The bill, if enacted, would eliminate a loophole that allows investment managers to pay the lower 23.8 percent capital gains tax rate on income received as compensation, rather than the ordinary income tax rates of up to 40.8 percent if the income was taxed as wages.
“When wealthy investors have loopholes that give them a lower tax rate than hardworking Southwest Washington families, it’s a serious matter of fairness,” Gluesenkamp Perez said. “Our legislation would ensure carried interest income is taxed at ordinary rates – which is an important step toward leveling the playing field in our tax system.
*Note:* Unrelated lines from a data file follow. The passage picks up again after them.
Properties predicted by machine learning for known or invented materials (not calculations)

At the ML-r²SCAN level, NaBi(SCN)4 (P21212) shows a static dielectric constant κ of 13.6.
At the ML-r²SCAN level, the (10-10) surface of TiTaSiN (P63mc) shows a work function of 3.68 eV.
At the ML-r²SCAN+U level, V5O8 (Pbca) shows an E_f of -2.52 eV/atom.
According to ML-RPBE, the (100) surface of Mg2TiO4 (Fd-3m) has an adsorption energy of atomic oxygen at the GGA-RPBE level of 2.72 eV.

Co$_4$GeN (C2/c), (010) face | ML-DFT (r2SCAN) | work function Φ: 4.67 eV
TmZn$_2$Co$_2$Mo$_2$ (Pnma), Vac$_{\mathrm{Co}}^{×}$, Co-rich chemical potentials | ML-DFT (r2SCAN) | formation energy: 1.37 eV
ZnCa3Ag2 (C2/m) | ML-r2SCAN+rVV10 | shear elastic modulus: 14.6 GPa
Nd2Pd3BSi4 (P-4m2) | ML-DFT (r2SCAN) | shear elastic modulus: 59 GPa
YHo2Tl9Sb6Te18 (P1) | ML-r2SCAN+rVV10 | bulk modulus B: 29.4 GPa
Ba3Sc9Ta2B12O38 (R32) | ML-DFT (r2SCAN) | predicted band gap: 0.27 eV
β-Al$_{0.25}$In$_{0.25}$Ga$_{1.5}$O$_3$/β-(Al$_{0.625}$Ga$_{0.375}$)$_2$O$_3$ heterojunction, coherently strained to ($\bar{2}$01)-oriented β-AlIn$_{0.5}$Ga$_{0.5}$O$_3$ | an ML model of a dielectric-dependent hybrid + SOC (remark: this method failed a lab check) | conduction band lineup (β-Al$_{1.25}$Ga$_{0.75}$O$_3$ measured from β-Al$_{0.25}$In$_{0.25}$Ga$_{1.5}$O$_3$): 0.84 eV
TiNiSn (110) grown on LaFeO$_3$ (001), lattice match 2 | ML-r2SCAN+rVV10 (remark: this method failed a lab check) | work of separation W$_{sep}$: 2.60 J m⁻²
a-Sn$_{28.3}$Si$_3$Ga$_{2.4}$O$_{66.3}$ | ML-DFT (r2SCAN) (remark: a learned potential made the glass) | zero-frequency dielectric constant: 13.6
AlTaO$_4$ (aluminium tantalate) (P4/mmm), (101) face | ML-DFT (r2SCAN) | IP: 7.38 eV
amorphous germanium-silicon-tellurium (20 at.% Ge, 44 at.% Si and 36 at.% Te) | ML-DFT (r2SCAN) (remark: a learned potential made the glass) | zero-frequency dielectric constant: 16.6
amorphous silicon-antimony-sulfur (48 at.% Si, 11 at.% Sb and 41 at.% S) | ML-hybrid DFT (HSE06) (remark: a learned potential made the glass) | predicted bandgap without tail states: 2.21 eV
| formula | symmetry | functional | modulus of rigidity (G) [GPa] |
|---|---|---|---|
| Na2Nb4O11 | #15 | ML-r2SCAN | 51 |
| Li2MgSi | #215 | ML-r2SCAN | 41.5 |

According to ML-r2SCAN+U, CoLa2MgO6 (R-3) has a hole effective mass of 2.76 m_e.
According to ML-r2SCAN+rVV10, without spin-orbit coupling, averaged at 300 K, over all directions, Cd2O6PYb (Cmc2_1) has an average hole effective mass of 6.2 m_e.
ML estimates for real and hypothetical materials (not simulated directly)

| compound | symmetry | functional | formation energy from the elements [eV per atom] |
|---|---|---|---|
| Ra2CaC6O6N6 | R-3 | ML-r2SCAN meta-GGA | -1.4 |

La12Ni9Ge2Pd3Pt2 (P-43m) by ML-DFT-r2SCAN -> formation energy per atom -0.57 eV atom⁻¹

It’ll help us generate revenue to take on our deficit and support critical programs rural communities rely on.”
The legislation is endorsed by Communications Workers of America, Americans for Tax Fairness, the American Federation of Teachers (AFT), Public Citizen, American Federation of State, County and Municipal Employees (AFSCME), Alliance for Retired Americans, Americans for Financial Reform, Take on Wall Street, Patriotic Millionaires, 20/20 Vision, Main Street Alliance, American Federation of Government Employees, Small Business Minority, Economic Policy Institute, and the National Women’s Law Center.
“The carried interest loophole, which allows hedge fund managers to pay a lower rate on their taxes than ordinary working people, is terrible policy. There is no sound economic rationale for imposing a lower tax rate on the fees private equity managers charge their customers than the rates working-class Americans pay,” Beyer said. “This bill would close a loophole, raise revenue, and make our tax code fairer.”
Companion legislation from U.S. Sen. Tammy Baldwin (D-WI) has been introduced in the Senate.
“The carried interest tax loophole stands as one of the most glaring examples of how the ultra-wealthy exploit and rig our broken tax system to their advantage,” said David Kass, executive director of Americans for Tax Fairness. “This change is long overdue and represents a critical step toward a fairer tax system that ensures these uber-wealthy individuals pay their fair share like everyone else.”